Several interveners expressed the view that the intercorporate transactions reports are designed to work with the imputation test in detecting cross-subsidies from the Utility segment or an integral affiliate. The Commission notes that the imputation test relies on its own set of information and does not rely on the intercorporate transactions reports. In the Commission's view, the reporting of intercorporate transactions by the telephone companies for the Utility segment and integral affiliates should be sufficient to detect any cross-subsidies.
As noted earlier, MTS and NBTel are not currently required to submit intercorporate transactions reports but the Commission notes that MTS has been voluntarily reporting intercorporate transactions with an annual value in excess of $100,000 since the first quarter of 1996. The Commission is of the view that the arrangement with MTS should be formalized and that both MTS and NBTel should file intercorporate transactions reports on the same basis as the other telephone companies for transactions which aggregate in excess of $100,000 annually.
The Commission is of the view that intercorporate transactions reports should continue to be filed on a quarterly basis in order that specific transactions can be investigated in a timely fashion.
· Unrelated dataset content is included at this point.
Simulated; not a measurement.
{"formula": "NiCoRhO4", "space_group": "P4_122", "property": "electric field gradients and quadrupole couplings", "method": {"name": "r²SCAN+U (U = 2.4 eV on Ni and 2.3 eV on Co)", "program": "our DFT code", "known_error": "In our tests on 74 crystals, none a known magnet or with a U, 83 quadrupole couplings lay typically 10% from the measured ones, but small ones can be far off, and in four salts with nearly degenerate d orbitals Fe's Mössbauer splittings were mostly 1.6 to 3 times too large."}, "notes": ["The gradients are for atoms at rest. Vzz is the tensor's principal value of largest size. A coupling is the size of eQVzz/h, for the isotope's tabulated quadrupole moment Q (Stone, IAEA, INDC(NDS)-0833, 2021). A site's number counts its element's sites in the structure's order.", "The gradient at Ni is less sure than the known error says. In our repeats of gradients over 0.3 × 10²¹ V/m² that passed our other checks, our DFT code's and VASP's sizes differed by over a quarter at 17 of 48 sites of Ni and 12 of 44 of Ir, against 4% of all others.", "The gradients are those of the magnetic state, whose order, uneven filling of the orbitals or slight distortion can give a site a gradient or an asymmetry that the structure's symmetry forbids. Where it makes a site's atoms differ, the largest is given. An NQR line leaves out the hyperfine field of that order, which would split it.", "The remaining notes are on the crystal's structure and ground state.", "r²SCAN+U can choose the wrong magnetic order, or give one to a crystal that really has none."], "caution": "Some of these results are doubtful; see the notes after them.", "values": {"sites": {"Ni": {"Vzz_1e21_V_per_m2": -0.68, "asymmetry": 0.71, "isotope": "61Ni", "quadrupole_coupling_size_MHz": 2.65, "highest_NQR_line_MHz": 1.43}, "Co": {"Vzz_1e21_V_per_m2": -0.72, "asymmetry": 0.07, "Vzz_axis": "at 41° to its shortest bond (to O)", "isotope": "59Co", "quadrupole_coupling_size_MHz": 7.31, "highest_NQR_line_MHz": 1.56}, "Rh": {"Vzz_1e21_V_per_m2": -9.44, "asymmetry": 0.54}, "O1": {"Vzz_1e21_V_per_m2": 4.45, "asymmetry": 0.25, "isotope": "17O", "quadrupole_coupling_size_MHz": 2.76, "highest_NQR_line_MHz": 0.817}, "O2": {"Vzz_1e21_V_per_m2": -3.96, "asymmetry": 0.29, "isotope": "17O", "quadrupole_coupling_size_MHz": 2.45, "highest_NQR_line_MHz": 0.724}}}, "structure": {"cell": {"a": 5.929, "c": 8.461}, "sites": [["Ni", "4a", 0, 0.2441, 0], ["Co", "4c", 0.2502, 0.2502, 0.375], ["Rh", "4b", 0.5, 0.2436, 0], ["O", "8d", 0.015, 0.2554, 0.7603], ["O", "8d", 0.2549, 0.4802, 0.9887]], "relaxed_in": "r²SCAN+U (U = 2.4 eV on Ni and 2.3 eV on Co)", "starting_structure": "a calculated one from the Open Quantum Materials Database"}, "ground_state": {"method": "r²SCAN+U", "program": "our DFT code", "energy_above_hull_meV_per_atom": 25, "magnetic_order": "ferrimagnetic", "kind_of_order_is_decided_in_this_method": false}, "notes_on_the_results": {"notes": ["Among the atoms of Co, Vzz lies along 4 different directions.", "By Löwdin's projections, Co's d orbitals hold 7.20 electrons, and dxy + dx²−y² − (dxz + dyz)/2 − dz² is +0.01, with z along the axis of Vzz. These counts move charge from anions to cations, so they compare only between sites with like neighbours, and to about 0.03 electron. A positive imbalance makes Vzz more positive, but uneven p orbitals, which aren't counted, often outweigh it.", "At Ni, Rh, O1 and O2, a coarser mesh of k-points may change the gradient by up to a quarter, or by 0.04 × 10²¹ V/m² where it is small.", "The remaining notes are on the crystal's structure and ground state.", "The magnetic order is undecided, since the lowest states are too close to rank with confidence.", "The electrons with a U may settle in several states, and this is the lowest that a search found in this cell.", "The ground state's Fermi level lies about 0.4 eV below a gap of about 1.6 eV, with 4 holes between them for every 28 atoms.", "The crystal comes out as a metal with its U, which suits insulators: a U favours moments, and an order of charges or orbitals that would open a gap can be missed.", "The ground state leaves out spin–orbit coupling, which is strong on Rh, and can change or remove the moments, and with them the order and any gap."]}, "run_times": {"this_property": ["Our DFT code, r²SCAN+U single point with electric field gradients, 2 runs (28 atoms, spin-polarised): 2.5 min (245 k-points) and 4.2 min (360 k-points) on 16 vCPUs (Intel Xeon).", "Our DFT code, r²SCAN+U single point (28 atoms, 294 k-points, spin-polarised): 3.1 min on 16 vCPUs (Intel Xeon).", "Together these used 2.6 vCPU-hours."]}}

The Commission also considers that, where possible, the telephone companies should file electronic copies of their intercorporate transactions reports.
In light of the above, the telephone companies are directed to file, effective the first quarter of 1997, quarterly intercorporate transactions reports, within 90 days of the end of the relevant quarter, for transactions between the Utility segment or integral affiliates and non-integral affiliates, as well as transactions between integral affiliates and the Utility or Competitive segment. Where a transaction involves both the Utility and Competitive segments, and it is not possible to identify what portion relates solely to the Utility segment, the entire transaction will be reported.
In addition, both MTS and NBTel are directed to file copies of their intercorporate transactions policies and procedures and copies of all contracts and agreements governing intercorporate transactions within 30 days of this Decision.
The Commission notes the concerns of NewTel and MT&T on behalf of itself and Island Tel that, in most instances, it is not practical for them to separately apportion transactions between the Utility and Competitive segments, and that it is therefore easier to report the entire transaction. In recognition of this, MT&T, Island Tel and NewTel may, at their option, continue to file intercorporate transactions reports in the same manner as they currently do or to file intercorporate transactions reports on their Utility segment and integral affiliates in the same manner as the other telephone companies.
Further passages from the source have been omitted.